Held: The appeal was dismissed.

(1) Under the tenancy agreement as entered into, the landlord was not obliged to maintain the grounds; nor was the tenant obliged to contribute towards the costs of ground maintenance. At the date of the grant of the tenancy agreement, the bungalow let to the respondent was part of a sheltered housing scheme and was set within substantial garden grounds which were properly maintained by SHT as a responsible social landlord. Accordingly, the tenancy was granted in circumstances where both landlord and tenant knew that the grounds were maintained by the landlord and there was nothing to indicate any prospect of alteration in that position. The tenancy agreement made no provision for payment by the tenant of a service charge towards the landlord’s costs of maintaining the grounds.

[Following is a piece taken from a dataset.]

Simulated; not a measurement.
{"formula": "V2SeS3", "space_group": "Pm", "property": "magnetic moments under pressure", "method": {"name": "r²SCAN+rVV10, from cells of slightly less and more volume with the shape and atoms relaxed, at 0 K", "program": "dft", "known_error": "In our tests of r²SCAN on three strongly magnetic metals, the net moment's fall with pressure was within 12% of the measured one in two of them, but three times too small in YFe₂, and in 29 crystals whose d ln m/d ln V was 1 or more, another meta-GGA found no magnetic order in half, and typically differed by a factor of two in the rest."}, "notes": ["Its molecules, chains or layers are only weakly bound to one another, so the modulus, and any slope per GPa, is rough.", "The remaining notes are on the crystal's structure and ground state.", "Without a U, r²SCAN+rVV10 can turn an insulating sulfide or selenide with moments into a metal, as r²SCAN did GaV₄S₈ in our tests, though most such metals had no gap in HSE06 either.", "r²SCAN+rVV10 can give a metal moments that are too large, or that the real one lacks, and can choose the wrong order."], "caution": "The crystal's structure or ground state is in some doubt; see the notes after the results.", "structure": {"cell": {"a": 5.782, "b": 3.266, "c": 5.821, "beta": 89.82}, "sites": [["V", "1a", 0, 0, 0], ["V", "1b", 0.459, 0.5, -0.0043], ["Se", "1a", 0.6515, 0, 0.7318], ["S", "1a", 0.315, 0, 0.2455], ["S", "1b", 0.1487, 0.5, 0.7452], ["S", "1b", 0.8107, 0.5, 0.2216]], "relaxed_in": "r²SCAN+rVV10", "starting_structure": "a calculated one from the Open Quantum Materials Database"}, "values": {"log_moment_slope_with_log_volume": 0.54, "hydrostatic_bulk_modulus_GPa": 34.1}, "ground_state": {"method": "r²SCAN+rVV10", "program": "dft", "energy_above_hull_meV_per_atom": 52, "magnetic_order": "ferromagnetic", "kind_of_order_is_decided_in_this_method": false}, "notes_on_the_results": {"notes": ["With 2% less and more volume (steps of 0.02 in ln V), and the shape and atoms relaxed, in the same magnetic order, the pressure changes by +0.74 and −0.62 GPa, which is a bulk modulus of 34.1 GPa. Each 1% of volume changes a by 0.04%, b by 0.14% and c by 0.82%, and the angles too.", "The integral of the spin density's size, which is 0.53 μB per atom, changes by −1.17% when squeezed and by +0.98% when stretched, so d ln m/d ln V is 0.54. The net moment changes by +0.001 and +0.001 μB per formula unit.", "The remaining notes are on the crystal's structure and ground state.", "The magnetic order is undecided, since the lowest states are too close to rank with confidence."]}, "run_times": {"this_property": ["r²SCAN+rVV10 relaxation in a fixed cell, 9 runs (6 atoms, 784 k-points, spin-polarised): from 23 s (1 step) to 53 s (5 steps) on 16 vCPUs, summing to 5.8 min."]}}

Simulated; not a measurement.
{"formula": "Y2Ru2Si2C", "space_group": "C2/m", "property": "surface energy and work function", "of": {"face": "(0 0 1)", "termination": "Si, with Ru at 0.46 Å beneath it as cut"}, "method": {"name": "r²SCAN on a slab", "program": "dft", "known_error": "In our r²SCAN tests, work functions were 0.2 eV too low on average and up to 0.7 (37 faces of 16 crystals), and five elements' mean surface energies within 21% of measurement; compounds' are untested."}, "notes": ["The surface stress is rough: in our test on one face of a metal, it went from 0.8 to 1.9 N/m with the mesh and the thickness.", "The cut breaks 18.2 Y–Si (3.12 Å), 9.1 Ru–Ru (2.95 Å), 9.1 Ru–Si (2.42 Å) and 9.1 Y–Ru (3.24 Å) bonds per nm², for the two new faces together.", "The slab is bare and stoichiometric. A learned potential (PET-OMat) chose its cut and starting positions, from which r²SCAN relaxed it. A reconstruction may have been missed, and no other thickness was tried."], "values": {"surface_energy_J_per_m2": 2.01, "work_function_eV": 4.74, "tensile_surface_stress_averaged_over_directions_N_per_m": 1.0, "outer_atoms_move_out_from_slab_middle_A": {"Si": 0.01}}, "structure": {"cell": {"a": 10.899, "b": 4.033, "c": 6.868, "beta": 128.9}, "sites": [["Y", "4i", 0.4371, 0, 0.1711], ["Ru", "4i", 0.2048, 0, 0.3085], ["Si", "4i", 0.1545, 0, 0.6058], ["C", "2a", 0, 0, 0]], "relaxed_in": "r²SCAN", "starting_structure": "a calculated one, made by putting other elements into a structure from the Materials Project or the Crystallography Open Database and relaxing it with the learned potential PET-OMat", "slab": {"atoms": 21, "thickness_A": 16.0, "surface_cell": {"a": 4.03, "b": 5.81, "gamma": 110.3}}}, "ground_state": {"method": "r²SCAN", "program": "dft", "energy_above_hull_meV_per_atom": 0, "magnetic_order": "none"}, "notes_on_the_results": {"notes": ["Another cut of this face gives 2.09 J/m²."]}, "run_times": {"this_property": ["The learned potential PET-OMat, first guess at the structure, which DFT may not use (7 atoms): 11 s on 4 vCPUs (AMD EPYC).", "The learned potential PET-OMat, screening and relaxations of candidate slabs, 3 runs (at most 112 atoms): from 33 s (1 face) to 3.8 min (14 faces) on 16 vCPUs, summing to 5.0 min.", "r²SCAN relaxation in a fixed cell, 5 runs (cell with vacuum): from 55 s (21 atoms, 81 k-points, 6 steps) to 1.8 min (56 atoms, 27 k-points, 6 steps) on 16 vCPUs (Intel Xeon), summing to 6.5 min.", "r²SCAN single point, 10 runs: from 50 s (21 atoms, 196 k-points, cell with vacuum) to 2.5 min (56 atoms, 56 k-points, cell with vacuum) on 16 vCPUs (Intel Xeon), summing to 12 min.", "Together these used 6.2 vCPU-hours.", "These runs were for 5 cuts of its faces together."]}}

(2) Under clause 1.4.1, the only matters to be charged for by way of service charge were services with specific charges listed in the particulars of tenancy which did not include ground maintenance. The only route by which the appellant landlord could charge for ground maintenance was if it was entitled pursuant to clause 2.10.1(iii) to add ground maintenance to the list of services to be charge for. The respondent could only operate the clause for that purpose if ground maintenance could properly be said to be extra services which would be useful. The word extra there meant extra to services that as a matter of fact were being provided by the appellant prior to the purported reliance upon clause 2.10.1(iii). That was the natural meaning of the words.

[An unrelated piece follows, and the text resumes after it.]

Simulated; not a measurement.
{"formula": "Sc7In", "space_group": "Fm-3m", "property": "orbital make-up of the electronic states", "method": {"name": "r²SCAN, with Löwdin's projections of the states", "program": "our DFT code", "known_error": "In our tests on 61 crystals, our DFT code and VASP agreed within 0.05 eV on a centre and 1 point on a share nine times in ten, but another choice of orbitals often changes a share by 10 to 60% of itself, and typically moves a centre by 0.1 eV, or by 0.3 for an early metal's d and 0.7 for a metal's p."}, "notes": ["Our DFT code projects the states on free atoms' orbitals, made orthogonal by Löwdin's method, and our own script averages over energy, so counts and shares are approximate.", "A shell's centre is the mean energy of the middle 80% of its filled states, over all its element's atoms, and its marks are the means around their 10% and 90% points. Its count includes its share of the bonds, so a formally empty shell has one too.", "Energies are from the Fermi level, and states are counted down to −17 eV. A shell may have gaps between its marks, so its centre is a mean and needn't be a level. Weight in a distant band can pull a mark far out, and the centre too.", "Densities of states are of both spins, and are converged to about 5%, except beside narrow peaks and in dips. Those at the Fermi level are averaged over about 0.1 eV, so beside a steep edge they take in its tail.", "The rest of the states lies in shells that aren't named, such as most elements' outer s, or in no orbital, as between the atoms. Most metals' empty p shells aren't projected on, so their neighbours' counts and shares take in part of that weight.", "The d shell of Sc is wide enough to take in part of the neighbours' states, so its weight in the filled states and at the Fermi level can be too high.", "These states are calculated without spin–orbit coupling, which would split In 5p."], "values": {"filled_shells": {"Sc 3d": {"electrons_per_atom": 1.8, "centre_eV": -0.89, "lower_mark_eV": -2.4, "upper_mark_eV": -0.2}, "In 5s": {"electrons_per_atom": 1.3, "centre_eV": -5.91, "lower_mark_eV": -6.6, "upper_mark_eV": -3.3}, "In 5p": {"electrons_per_atom": 3.0, "centre_eV": -2.09, "lower_mark_eV": -3.8, "upper_mark_eV": -0.6}}, "states_at_the_fermi_level_per_eV_per_atom": 0.83, "mean_states_per_eV_per_atom_in_ranges_from_the_fermi_level": {"−1.5 to 0 eV": 1.05, "−0.3 to 0 eV": 1.35, "0 to 0.3 eV": 1.5, "0 to 1.5 eV": 1.49}, "shares_at_the_fermi_level_percent": {"Sc 3d": 87, "In 5p": 2, "the rest": 11}, "states_at_the_fermi_level_per_eV_per_atom_of_its_element": {"Sc 3d": 0.83, "In 5s": 0.001, "In 5p": 0.12}}, "structure": {"cell": {"a": 9.185}, "sites": [["Sc", "4a", 0, 0, 0], ["Sc", "24d", 0, 0.25, 0.25], ["In", "4b", 0.5, 0.5, 0.5]], "relaxed_in": "r²SCAN", "starting_structure": "a calculated one from the Alexandria database"}, "ground_state": {"method": "r²SCAN", "program": "our DFT code", "energy_above_hull_meV_per_atom": 99, "magnetic_order": "none"}, "notes_on_the_results": {"notes": ["Within 1.5 eV of the Fermi level the density of states, per eV and atom and averaged over about 0.1 eV, is highest (2.37) at +0.30 eV. It stays above half of that from +0.12 to +1.38 eV. Within 1.5 eV of the Fermi level it is lowest (0.67) at −1.40 eV."]}, "run_times": {"this_property": ["Our DFT code, r²SCAN single point with density of states (8 atoms, 7×7×7 k-mesh, 13×13×13 k-mesh for the density of states): 26 s on 4 vCPUs (AMD EPYC)."]}}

The addition of the extra service had to be something which could properly be believed to be of some use (or benefit) so as to make the post-addition position on the estate better than the pre-addition position. However, on the facts of the present case, the pre-addition position (i.e. prior to the purported exercise of clause 2.10.1(iii)) was exactly the same as regards ground maintenance to the post-addition position. There was no way in which the operation of the clause could be said to be useful save only that the appellant would be able to charge money for something it had not previously charged for. A financial benefit of that kind to the appellant was not contemplated by the word “useful”.

(3) Subparagraph (iii) merely stated that the landlord “may” provide extra services. If that provision was operated, although the landlord was entitled to provide the services, it was not obliged to do so. Accordingly, those services, supposing they had properly been introduced as constituting “extra” services, would be services which stood in a different position from those which the landlord had actually contracted to provide. Those services were not of a type which it was contemplated should be paid for having regard to clause 1.4.1. Therefore, the appellant was not entitled pursuant to clause 2.10.1(iii) to add ground maintenance as an extra service for which a charge could be made.

(4) The overall purpose of the tenancy agreement was to grant the respondent a tenancy of a bungalow in attractive garden grounds which could be expected to be kept maintained (rather than be allowed to become neglected and overgrown) by the landlord. Those were the facts and circumstances known or assumed by the parties when the tenancy agreement was executed. There was nothing inconsistent with commercial common sense for the respondent to be taking a tenancy of a bungalow in maintained grounds in circumstances where, although there was no contractual obligation on the landlord, the landlord was a responsible provider of sheltered accommodation and could be expected to continue to maintain the grounds without further charge to the tenant. The proper construction of the tenancy agreement could not be affected by events which occurred after the making of the agreement.

Christopher Baker (instructed by Anthony Collins Solicitors LLP, of Birmingham) appeared for the appellant; the respondent appeared in person.